**Quoted passage**

╭──

Chef Rene Redzepi began by describing Noma Restaurant, currently rated the number one restaurant in the world by San Pelligrino’s list of the World’s 50 Best Restaurants. Originally a staff of 9 in 2003, the Copenhagen restaurant now staffs 75 people of 22 different nationalities (45 alone in the kitchen). The original mission of the restaurant was to use only locally-sourced ingredients, especially through foraging. While there were initial accolades, they just weren’t finding satisfaction in what they were doing. They wanted to see how they could make the venture fun and sustainable. They wanted to approach food with a stronger purpose.

What they needed to do was to give diners a sense of time and place, incorporating such elements as history and religion in the context of their dining environment – Scandinavia, or in a greater sense, Northern Europe. The revelation of this approach came when Redzepi was wandering through a local shoreline, a nearly swamp-like environment where he saw a patch of green. Plucking a small plant that resembled an asparagus, he took a bite of it without consulting a guide (something he strictly did not recommend to the lecture hall to the tune of laughter). What he tasted was surprising, a celery-stick type texture that had a natural salinity and not-so-subtle flavors of coriander, or more commonly, cilantro. Cilantro and its corresponding flavors were always dominant in the South, places like Thailand or Mexico, never this far north in the world. This investigation led to an approach of what he called un-learning what they had learned as culinary practitioners.

╰──

**Aim of the exercise**
According to the passage about Noma Restaurant, how many people were on its staff in 2003?

**Provided material**
╭──

# Surrogate-model predictions

When Au_{i} migration in Al6AgAu2 (R32, rhombohedral) (path: the easiest) is calculated with ML-r2SCAN on a learned potential's paths, the diffusion energy barrier is 0.92 eV. When KInAl2Te4 (I422, tetragonal) is calculated with ML-r2SCAN and HSE06, the electronic part of the relative permittivity (εel) is 7.50. When Na2Pt8Sb (Amm2, orthorhombic) is calculated with ML-r2SCAN, the heat of formation is -0.29 eV per atom. When the Ni3Ge/CdSe (000-1) interface is calculated with ML-r2SCAN with HSE06 band edges (remark: this method failed a lab check), the barrier height ΦBn is 0.11 eV. We ran ML-r2SCAN+rVV10 on TiAl3-type NbGa3 (001) on tetragonal Zr3Te (110), coincidence cell 2 (remark: this method failed a lab check) and found that its work of separation is 3.84 J/m^2. We ran ML-r2SCAN on Pd2AuSn2 (P-3m1, trigonal) and found that its αV/3 at 300 K is 15.7 ppm/°C. We ran ML-r2SCAN+rVV10 with HSE06 band edges on P6/mmm HfB2(11-20) on I41/amd ScPO4(110) (remark: this method failed a lab check) and found that its barrier height ΦBn is 1.82 eV. We ran ML-r2SCAN on ZnPdF6 (P-3, trigonal) and found that its electronic part of the relative permittivity (εel) is 3.35. When copper pyrovanadate (C2/c, monoclinic) is calculated with ML-HSE06, the estimated bandgap is 3.45 eV. We ran ML-r2SCAN on amorphous SiO2/HfO2 with a mixed-oxide dipole layer (75% Cs, 25% Tm) (remark: a learned potential made the glass; this method failed a lab check; the HfO2 is largely crystalline) and found that its shift in threshold voltage is -1.746 V. We ran ML-r2SCAN+rVV10 on cubic CdTe (111)B on fcc Ni (111) (remark: this method failed a lab check) and found that its work of separation is 1.82 J/m^2. We ran ML-r2SCAN+rVV10 on Si0.82Sr0.18O1.82 glass (remark: a learned potential made the glass) and found that its mass density is 2.71 g/cm^3. When HfPd/Al2O3, with 4.5 O/nm² at the interface is calculated with ML-r2SCAN (remark: a learned potential made the glass), the unrelaxed W_sep is 3.38 J/m^2. We ran ML-r2SCAN+rVV10 on InSe3 (P-1) (temperature: 300) and found that its mean κ_lat at 300 K with no phonon–isotope scattering (r2SCAN phonon BTE) is 1.12 W/m-K. We ran ML-r2SCAN+rVV10 on Si0.69B0.17P0.14O1.985 glass (remark: a learned potential made the glass) and found that its ΔE_form is -2.79 eV per atom. When a neutral iron vacancy (V_{Fe}) in YPd2Fe (Pnma, orthorhombic) (Fe-rich) is calculated with ML-r2SCAN, the ΔEf is 0.91 eV. When Ir3Zr on amorphous Al2O3 is calculated with ML-r2SCAN (remark: a learned potential made the glass; this method failed a lab check), the effective work function is 4.44 eV. We ran ML-r2SCAN+rVV10 on P0.47La0.41Zr0.12O2.03 glass (remark: a learned potential made the glass) and found that its mass density is 4.60 g/cm^3. When Mn7Ga32Si16W (C2/c) is calculated with ML-r2SCAN, the heat of formation is -0.01 eV per atom. When Ga6Sb10Se49Te35 glass is calculated with ML-r2SCAN+D3 (remark: a learned potential made the glass), the estimated bandgap energy with band tails omitted is 1.00 eV. We ran ML-r2SCAN on La3Si/Al2O3 (remark: a learned potential made the glass) and found that its unrelaxed W_sep is 3.04 J/m^2. We ran ML-PBEsol + spin-orbit coupling on tin (P6_3/mmc, hexagonal) and found that its ρ(300 K) is 14.0 μΩ cm. When La2Cu2O5 (P-1, triclinic) is calculated with ML-r2SCAN, quasi-harmonic to first order, the average linear CTE at 300 K (r2SCAN) is 9.7 ppm/°C. We ran ML-r2SCAN+U on the (010) surface of Ba4CuRuO8 (Cmmm) (from the bulk band edges) and found that its E_vac − E_VBM is 3.23 eV. When the ScCu/InAlP2 (001) interface is calculated with ML-r2SCAN with HSE06 band edges (remark: this method failed a lab check), the barrier height ΦBn is 0.80 eV. When a (001) slab of Sn4Ge4SeS7 (P2_1, monoclinic) is calculated with ML-r2SCAN, the E_vac − E_VBM is 4.95 eV. When bromine replacing selenium (Br_{Se}) in SrGe9Te4Se6 (P3m1, trigonal) is calculated with ML-HSE06 (remark: further charges may be stable), the (1+/0) thermodynamic transition level above the valence band edge is 0.88 eV. When PbTiO3 (P4mm) is calculated with ML-r2SCAN, the static relative permittivity is 46.5. We ran ML-r2SCAN+rVV10 on t-ZrO2 (100) on orthorhombic V2MoO8 (100) (remark: this method failed a lab check) and found that its work of separation is 1.64 J/m^2. When Ta0.48Al0.33Hf0.14Nb0.05O2.1 glass is calculated with ML-r2SCAN+rVV10 (remark: a learned potential made the glass), the ΔE_form is -3.16 eV per atom. We ran ML-r2SCAN on ordered MgTe0.25Se0.75 (Cc, monoclinic) and found that its static relative permittivity is 7.0. When B17C6Co77 glass is calculated with ML-r2SCAN (remark: a learned potential made the glass), the ΔE_form is 0.10 eV per atom.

╰──

**Solution to this exercise**
9